Selected excerpt >>
The Numerati

Page 9

by Stephen Baker

As far as I can figure, unless the political data miners tie me to my wife’s donations (she has a different last name but the same address), I blend into a large crowd of voters. That means they’ll have to dig around for proxies. Which other ones tell the story? The traditional route is to focus on neighborhoods, ethnicity, income level, gender, and church attendance—all of the items that remained unchanged in my parents’ case and failed to signal their political sea change. I return to Yankelovich’s Smith. Which bits of data are most telling, I ask, these age-old variables or the far more exciting stuff about cats and cooking magazines? It doesn’t have to be a choice, he tells me. He starts with the traditional groupings and then uses the newer data to highlight those of us who don’t fit the mold. Of all the details in my file, the one Smith would seize on first is that I live in Democratic Essex County, New Jersey. Counties across the country are blue or red, he says, and that’s a good place to start. This is laughably crude. I tell him that while my county may vote Democratic, it’s extremely diverse. It extends north from the rough Democratic wards of Newark, through liberal latte enclaves like Montclair, and into Republican suburbs. He responds that this is not the end of the analysis, but the beginning. For Democratic counties, Spotlight runs an algorithm looking for possible Republicans. These are people they’re eager to bring back into the fold, or convert. In red counties, they plug in a different formula looking for signs of blue. In the early stages of this sorting process, they’re hunting for exceptions to the rule. Those who look different are potential swing voters.

What makes them different? The data miners dig down into each county and take a look. Money is key. If our neighbors two houses down make three times as much as the average income on our block, or if they spent twice as much as I did for my house, they stand out. Why don’t they live with their own kind? It might be a signal that they have different values. The Spotlight formula looks at their age and whether they have children living at home. “All these things have a bearing,” Smith says. “Roughly 40 percent to 50 percent of the variance in people’s values can be explained just by knowing their life stage and household characteristics.” (And following my case, all of those details only confirm that my wife and I fit neatly into the patterns of a Montclair neighborhood teeming with Still Waters.) But as they dig deeper into the data, maybe they’ll find something to set us apart. It’s at this point that they start looking at more specifics—including the newer behavioral data.

I should point out that this protracted process, which might read like the work of a single analyst burrowing tirelessly through file cabinets, is carried out by a computer in the tiniest fraction of a second. It zips through our neighbors, our genders and ethnic groups; it looks at our magazine subscriptions, our credit ratings. It notes whether we live in a mobile home or a row house, whether we’ve ever taken a cruise. Altogether, it digests more than 100 different pieces of data for each voter. Bobbing up and down in that sea are clues that lead them—at least in theory—to profile each one of us as a political animal and to predict our behavior. They do scores of these analyses per second.

Directions for this task >> According to the excerpt on political data mining above, whom does Spotlight's algorithm look for in Democratic counties?

Raw data >>
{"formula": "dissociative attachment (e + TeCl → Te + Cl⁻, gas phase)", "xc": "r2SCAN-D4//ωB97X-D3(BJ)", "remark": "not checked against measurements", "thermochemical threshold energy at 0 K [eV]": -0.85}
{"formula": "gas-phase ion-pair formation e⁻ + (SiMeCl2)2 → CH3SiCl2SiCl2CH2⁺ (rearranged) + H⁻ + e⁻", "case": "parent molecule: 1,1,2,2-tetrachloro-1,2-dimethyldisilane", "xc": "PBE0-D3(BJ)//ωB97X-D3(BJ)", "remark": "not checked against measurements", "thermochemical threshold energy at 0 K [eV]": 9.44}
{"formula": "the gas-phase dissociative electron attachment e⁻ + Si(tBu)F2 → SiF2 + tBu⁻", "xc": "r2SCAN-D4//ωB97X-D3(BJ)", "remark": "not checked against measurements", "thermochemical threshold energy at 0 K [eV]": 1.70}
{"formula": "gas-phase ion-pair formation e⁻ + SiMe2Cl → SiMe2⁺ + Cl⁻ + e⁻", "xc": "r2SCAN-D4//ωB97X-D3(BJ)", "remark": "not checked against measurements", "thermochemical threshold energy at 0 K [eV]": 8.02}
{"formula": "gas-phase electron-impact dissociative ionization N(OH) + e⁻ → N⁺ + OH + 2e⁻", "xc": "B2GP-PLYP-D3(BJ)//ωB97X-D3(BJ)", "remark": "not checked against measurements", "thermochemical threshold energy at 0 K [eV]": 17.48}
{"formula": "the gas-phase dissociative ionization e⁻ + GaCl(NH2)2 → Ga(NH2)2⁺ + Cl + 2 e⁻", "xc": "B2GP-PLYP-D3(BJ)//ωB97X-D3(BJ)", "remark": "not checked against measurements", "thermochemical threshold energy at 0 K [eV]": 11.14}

==

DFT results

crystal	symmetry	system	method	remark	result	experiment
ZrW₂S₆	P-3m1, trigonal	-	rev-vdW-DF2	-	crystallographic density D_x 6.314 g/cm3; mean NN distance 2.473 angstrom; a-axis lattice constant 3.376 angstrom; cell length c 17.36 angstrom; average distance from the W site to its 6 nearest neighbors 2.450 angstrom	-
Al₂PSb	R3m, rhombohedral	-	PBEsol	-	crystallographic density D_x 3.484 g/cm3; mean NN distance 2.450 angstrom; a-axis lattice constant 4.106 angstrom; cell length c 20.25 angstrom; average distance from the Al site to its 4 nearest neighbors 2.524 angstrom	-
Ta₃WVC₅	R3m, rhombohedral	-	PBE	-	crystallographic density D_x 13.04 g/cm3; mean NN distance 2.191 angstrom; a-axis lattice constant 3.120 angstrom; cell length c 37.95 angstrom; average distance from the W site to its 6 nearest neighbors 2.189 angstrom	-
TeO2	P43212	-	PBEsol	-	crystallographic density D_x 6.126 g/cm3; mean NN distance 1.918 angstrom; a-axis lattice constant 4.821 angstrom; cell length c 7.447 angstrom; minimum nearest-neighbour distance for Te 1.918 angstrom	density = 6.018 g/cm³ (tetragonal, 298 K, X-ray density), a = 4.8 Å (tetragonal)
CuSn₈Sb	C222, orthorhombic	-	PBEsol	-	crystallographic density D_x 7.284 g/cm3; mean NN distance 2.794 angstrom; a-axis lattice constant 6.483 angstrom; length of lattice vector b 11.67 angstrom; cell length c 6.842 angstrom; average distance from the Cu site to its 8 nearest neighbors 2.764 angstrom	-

Task answer >> It looks for possible Republicans.